Work request >> Type out the records again, exactly as they are.

Collected data >>
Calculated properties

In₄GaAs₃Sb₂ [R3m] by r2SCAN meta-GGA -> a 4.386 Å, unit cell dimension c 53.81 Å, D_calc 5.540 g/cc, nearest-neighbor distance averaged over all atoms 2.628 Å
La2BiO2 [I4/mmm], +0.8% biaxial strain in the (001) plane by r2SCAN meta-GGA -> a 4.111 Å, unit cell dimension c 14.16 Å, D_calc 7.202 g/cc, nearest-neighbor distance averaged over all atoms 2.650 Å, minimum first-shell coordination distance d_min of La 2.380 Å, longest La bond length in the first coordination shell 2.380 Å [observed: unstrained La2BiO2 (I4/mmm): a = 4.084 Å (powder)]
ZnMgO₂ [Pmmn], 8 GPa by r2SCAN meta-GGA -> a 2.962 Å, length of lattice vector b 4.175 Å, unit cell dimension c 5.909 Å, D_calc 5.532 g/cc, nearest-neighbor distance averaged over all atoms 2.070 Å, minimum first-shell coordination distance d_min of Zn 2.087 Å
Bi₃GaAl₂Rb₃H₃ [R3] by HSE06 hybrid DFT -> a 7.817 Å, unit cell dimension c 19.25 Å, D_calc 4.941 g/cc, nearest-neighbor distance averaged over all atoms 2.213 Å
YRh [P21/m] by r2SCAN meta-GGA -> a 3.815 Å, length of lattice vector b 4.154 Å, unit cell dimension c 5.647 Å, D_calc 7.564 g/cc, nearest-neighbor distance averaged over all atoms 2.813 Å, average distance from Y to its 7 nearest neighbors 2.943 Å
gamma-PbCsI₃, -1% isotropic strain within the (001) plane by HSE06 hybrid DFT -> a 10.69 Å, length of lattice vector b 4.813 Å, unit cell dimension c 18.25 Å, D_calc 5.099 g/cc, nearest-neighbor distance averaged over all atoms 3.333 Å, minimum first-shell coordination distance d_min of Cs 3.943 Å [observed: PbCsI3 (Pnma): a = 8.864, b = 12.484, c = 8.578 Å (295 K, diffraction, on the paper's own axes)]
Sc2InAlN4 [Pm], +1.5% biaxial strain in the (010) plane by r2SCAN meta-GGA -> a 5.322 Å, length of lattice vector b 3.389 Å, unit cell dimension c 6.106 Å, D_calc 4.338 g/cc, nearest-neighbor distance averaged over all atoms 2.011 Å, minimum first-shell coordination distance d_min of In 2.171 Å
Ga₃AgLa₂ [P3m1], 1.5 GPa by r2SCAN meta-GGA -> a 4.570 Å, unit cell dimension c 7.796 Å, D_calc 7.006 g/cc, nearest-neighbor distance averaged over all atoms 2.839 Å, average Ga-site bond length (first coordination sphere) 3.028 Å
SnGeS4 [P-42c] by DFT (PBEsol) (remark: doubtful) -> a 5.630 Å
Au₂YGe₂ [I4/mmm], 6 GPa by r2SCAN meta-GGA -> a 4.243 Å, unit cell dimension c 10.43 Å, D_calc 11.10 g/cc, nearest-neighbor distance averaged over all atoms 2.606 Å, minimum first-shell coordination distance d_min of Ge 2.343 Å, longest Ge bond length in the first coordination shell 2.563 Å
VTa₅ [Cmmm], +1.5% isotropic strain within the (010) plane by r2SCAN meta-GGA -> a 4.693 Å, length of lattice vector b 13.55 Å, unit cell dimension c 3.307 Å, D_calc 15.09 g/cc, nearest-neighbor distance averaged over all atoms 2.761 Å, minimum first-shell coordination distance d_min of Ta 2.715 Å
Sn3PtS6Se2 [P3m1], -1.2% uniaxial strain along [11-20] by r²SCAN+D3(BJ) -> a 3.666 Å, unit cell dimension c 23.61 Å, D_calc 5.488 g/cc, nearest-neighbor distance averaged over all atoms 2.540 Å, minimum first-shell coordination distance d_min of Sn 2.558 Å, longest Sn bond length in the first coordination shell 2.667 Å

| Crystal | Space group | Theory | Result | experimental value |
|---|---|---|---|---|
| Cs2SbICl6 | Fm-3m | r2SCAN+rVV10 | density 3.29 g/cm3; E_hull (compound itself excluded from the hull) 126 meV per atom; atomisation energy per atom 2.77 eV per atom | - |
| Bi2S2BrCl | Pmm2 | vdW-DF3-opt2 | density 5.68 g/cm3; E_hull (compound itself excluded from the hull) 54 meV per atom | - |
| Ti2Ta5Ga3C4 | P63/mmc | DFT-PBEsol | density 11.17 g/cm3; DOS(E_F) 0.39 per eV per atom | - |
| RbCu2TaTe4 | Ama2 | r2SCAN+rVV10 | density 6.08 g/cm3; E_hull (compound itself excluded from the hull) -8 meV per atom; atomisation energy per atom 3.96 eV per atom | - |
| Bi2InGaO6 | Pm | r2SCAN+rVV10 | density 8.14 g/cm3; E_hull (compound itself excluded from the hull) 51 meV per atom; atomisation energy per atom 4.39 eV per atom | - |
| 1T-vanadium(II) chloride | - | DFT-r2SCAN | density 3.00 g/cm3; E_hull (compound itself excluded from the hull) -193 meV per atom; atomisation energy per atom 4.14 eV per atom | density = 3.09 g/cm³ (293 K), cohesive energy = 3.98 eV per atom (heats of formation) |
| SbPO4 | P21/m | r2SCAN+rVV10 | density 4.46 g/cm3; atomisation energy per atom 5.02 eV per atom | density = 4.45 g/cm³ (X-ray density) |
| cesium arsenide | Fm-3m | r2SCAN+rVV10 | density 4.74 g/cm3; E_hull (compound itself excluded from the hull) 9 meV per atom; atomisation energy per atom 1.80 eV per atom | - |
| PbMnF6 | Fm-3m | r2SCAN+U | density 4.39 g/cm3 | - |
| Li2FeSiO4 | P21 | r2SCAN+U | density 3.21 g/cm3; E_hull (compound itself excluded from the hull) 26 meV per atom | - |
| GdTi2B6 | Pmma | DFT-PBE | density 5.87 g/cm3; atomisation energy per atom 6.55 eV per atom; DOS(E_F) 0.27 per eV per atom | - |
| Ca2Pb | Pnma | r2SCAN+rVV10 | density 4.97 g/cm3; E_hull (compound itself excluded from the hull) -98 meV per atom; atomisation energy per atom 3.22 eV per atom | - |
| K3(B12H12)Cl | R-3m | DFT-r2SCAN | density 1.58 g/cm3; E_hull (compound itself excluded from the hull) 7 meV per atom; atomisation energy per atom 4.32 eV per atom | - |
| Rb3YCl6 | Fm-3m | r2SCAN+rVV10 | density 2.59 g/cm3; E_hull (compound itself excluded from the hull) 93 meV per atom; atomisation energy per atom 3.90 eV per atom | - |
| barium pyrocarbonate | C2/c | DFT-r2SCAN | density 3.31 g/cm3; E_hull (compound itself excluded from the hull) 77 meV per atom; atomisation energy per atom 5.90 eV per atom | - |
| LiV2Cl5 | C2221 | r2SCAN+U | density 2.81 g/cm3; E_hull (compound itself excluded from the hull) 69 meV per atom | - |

Answer section >>
Calculated properties

In₄GaAs₃Sb₂ [R3m] by r2SCAN meta-GGA -> a 4.386 Å, unit cell dimension c 53.81 Å, D_calc 5.540 g/cc, nearest-neighbor distance averaged over all atoms 2.628 Å
La2BiO2 [I4/mmm], +0.8% biaxial strain in the (001) plane by r2SCAN meta-GGA -> a 4.111 Å, unit cell dimension c 14.16 Å, D_calc 7.202 g/cc, nearest-neighbor distance averaged over all atoms 2.650 Å, minimum first-shell coordination distance d_min of La 2.380 Å, longest La bond length in the first coordination shell 2.380 Å [observed: unstrained La2BiO2 (I4/mmm): a = 4.084 Å (powder)]
ZnMgO₂ [Pmmn], 8 GPa by r2SCAN meta-GGA -> a 2.962 Å, length of lattice vector b 4.175 Å, unit cell dimension c 5.909 Å, D_calc 5.532 g/cc, nearest-neighbor distance averaged over all atoms 2.070 Å, minimum first-shell coordination distance d_min of Zn 2.087 Å
Bi₃GaAl₂Rb₃H₃ [R3] by HSE06 hybrid DFT -> a 7.817 Å, unit cell dimension c 19.25 Å, D_calc 4.941 g/cc, nearest-neighbor distance averaged over all atoms 2.213 Å
YRh [P21/m] by r2SCAN meta-GGA -> a 3.815 Å, length of lattice vector b 4.154 Å, unit cell dimension c 5.647 Å, D_calc 7.564 g/cc, nearest-neighbor distance averaged over all atoms 2.813 Å, average distance from Y to its 7 nearest neighbors 2.943 Å
gamma-PbCsI₃, -1% isotropic strain within the (001) plane by HSE06 hybrid DFT -> a 10.69 Å, length of lattice vector b 4.813 Å, unit cell dimension c 18.25 Å, D_calc 5.099 g/cc, nearest-neighbor distance averaged over all atoms 3.333 Å, minimum first-shell coordination distance d_min of Cs 3.943 Å [observed: PbCsI3 (Pnma): a = 8.864, b = 12.484, c = 8.578 Å (295 K, diffraction, on the paper's own axes)]
Sc2InAlN4 [Pm], +1.5% biaxial strain in the (010) plane by r2SCAN meta-GGA -> a 5.322 Å, length of lattice vector b 3.389 Å, unit cell dimension c 6.106 Å, D_calc 4.338 g/cc, nearest-neighbor distance averaged over all atoms 2.011 Å, minimum first-shell coordination distance d_min of In 2.171 Å
Ga₃AgLa₂ [P3m1], 1.5 GPa by r2SCAN meta-GGA -> a 4.570 Å, unit cell dimension c 7.796 Å, D_calc 7.006 g/cc, nearest-neighbor distance averaged over all atoms 2.839 Å, average Ga-site bond length (first coordination sphere) 3.028 Å
SnGeS4 [P-42c] by DFT (PBEsol) (remark: doubtful) -> a 5.630 Å
Au₂YGe₂ [I4/mmm], 6 GPa by r2SCAN meta-GGA -> a 4.243 Å, unit cell dimension c 10.43 Å, D_calc 11.10 g/cc, nearest-neighbor distance averaged over all atoms 2.606 Å, minimum first-shell coordination distance d_min of Ge 2.343 Å, longest Ge bond length in the first coordination shell 2.563 Å
VTa₅ [Cmmm], +1.5% isotropic strain within the (010) plane by r2SCAN meta-GGA -> a 4.693 Å, length of lattice vector b 13.55 Å, unit cell dimension c 3.307 Å, D_calc 15.09 g/cc, nearest-neighbor distance averaged over all atoms 2.761 Å, minimum first-shell coordination distance d_min of Ta 2.715 Å
Sn3PtS6Se2 [P3m1], -1.2% uniaxial strain along [11-20] by r²SCAN+D3(BJ) -> a 3.666 Å, unit cell dimension c 23.61 Å, D_calc 5.488 g/cc, nearest-neighbor distance averaged over all atoms 2.540 Å, minimum first-shell coordination distance d_min of Sn 2.558 Å, longest Sn bond length in the first coordination shell 2.667 Å

| Crystal | Space group | Theory | Result | experimental value |
|---|---|---|---|---|
| Cs2SbICl6 | Fm-3m | r2SCAN+rVV10 | density 3.29 g/cm3; E_hull (compound itself excluded from the hull) 126 meV per atom; atomisation energy per atom 2.77 eV per atom | - |
| Bi2S2BrCl | Pmm2 | vdW-DF3-opt2 | density 5.68 g/cm3; E_hull (compound itself excluded from the hull) 54 meV per atom | - |
| Ti2Ta5Ga3C4 | P63/mmc | DFT-PBEsol | density 11.17 g/cm3; DOS(E_F) 0.39 per eV per atom | - |
| RbCu2TaTe4 | Ama2 | r2SCAN+rVV10 | density 6.08 g/cm3; E_hull (compound itself excluded from the hull) -8 meV per atom; atomisation energy per atom 3.96 eV per atom | - |
| Bi2InGaO6 | Pm | r2SCAN+rVV10 | density 8.14 g/cm3; E_hull (compound itself excluded from the hull) 51 meV per atom; atomisation energy per atom 4.39 eV per atom | - |
| 1T-vanadium(II) chloride | - | DFT-r2SCAN | density 3.00 g/cm3; E_hull (compound itself excluded from the hull) -193 meV per atom; atomisation energy per atom 4.14 eV per atom | density = 3.09 g/cm³ (293 K), cohesive energy = 3.98 eV per atom (heats of formation) |
| SbPO4 | P21/m | r2SCAN+rVV10 | density 4.46 g/cm3; atomisation energy per atom 5.02 eV per atom | density = 4.45 g/cm³ (X-ray density) |
| cesium arsenide | Fm-3m | r2SCAN+rVV10 | density 4.74 g/cm3; E_hull (compound itself excluded from the hull) 9 meV per atom; atomisation energy per atom 1.80 eV per atom | - |
| PbMnF6 | Fm-3m | r2SCAN+U | density 4.39 g/cm3 | - |
| Li2FeSiO4 | P21 | r2SCAN+U | density 3.21 g/cm3; E_hull (compound itself excluded from the hull) 26 meV per atom | - |
| GdTi2B6 | Pmma | DFT-PBE | density 5.87 g/cm3; atomisation energy per atom 6.55 eV per atom; DOS(E_F) 0.27 per eV per atom | - |
| Ca2Pb | Pnma | r2SCAN+rVV10 | density 4.97 g/cm3; E_hull (compound itself excluded from the hull) -98 meV per atom; atomisation energy per atom 3.22 eV per atom | - |
| K3(B12H12)Cl | R-3m | DFT-r2SCAN | density 1.58 g/cm3; E_hull (compound itself excluded from the hull) 7 meV per atom; atomisation energy per atom 4.32 eV per atom | - |
| Rb3YCl6 | Fm-3m | r2SCAN+rVV10 | density 2.59 g/cm3; E_hull (compound itself excluded from the hull) 93 meV per atom; atomisation energy per atom 3.90 eV per atom | - |
| barium pyrocarbonate | C2/c | DFT-r2SCAN | density 3.31 g/cm3; E_hull (compound itself excluded from the hull) 77 meV per atom; atomisation energy per atom 5.90 eV per atom | - |
| LiV2Cl5 | C2221 | r2SCAN+U | density 2.81 g/cm3; E_hull (compound itself excluded from the hull) 69 meV per atom | - |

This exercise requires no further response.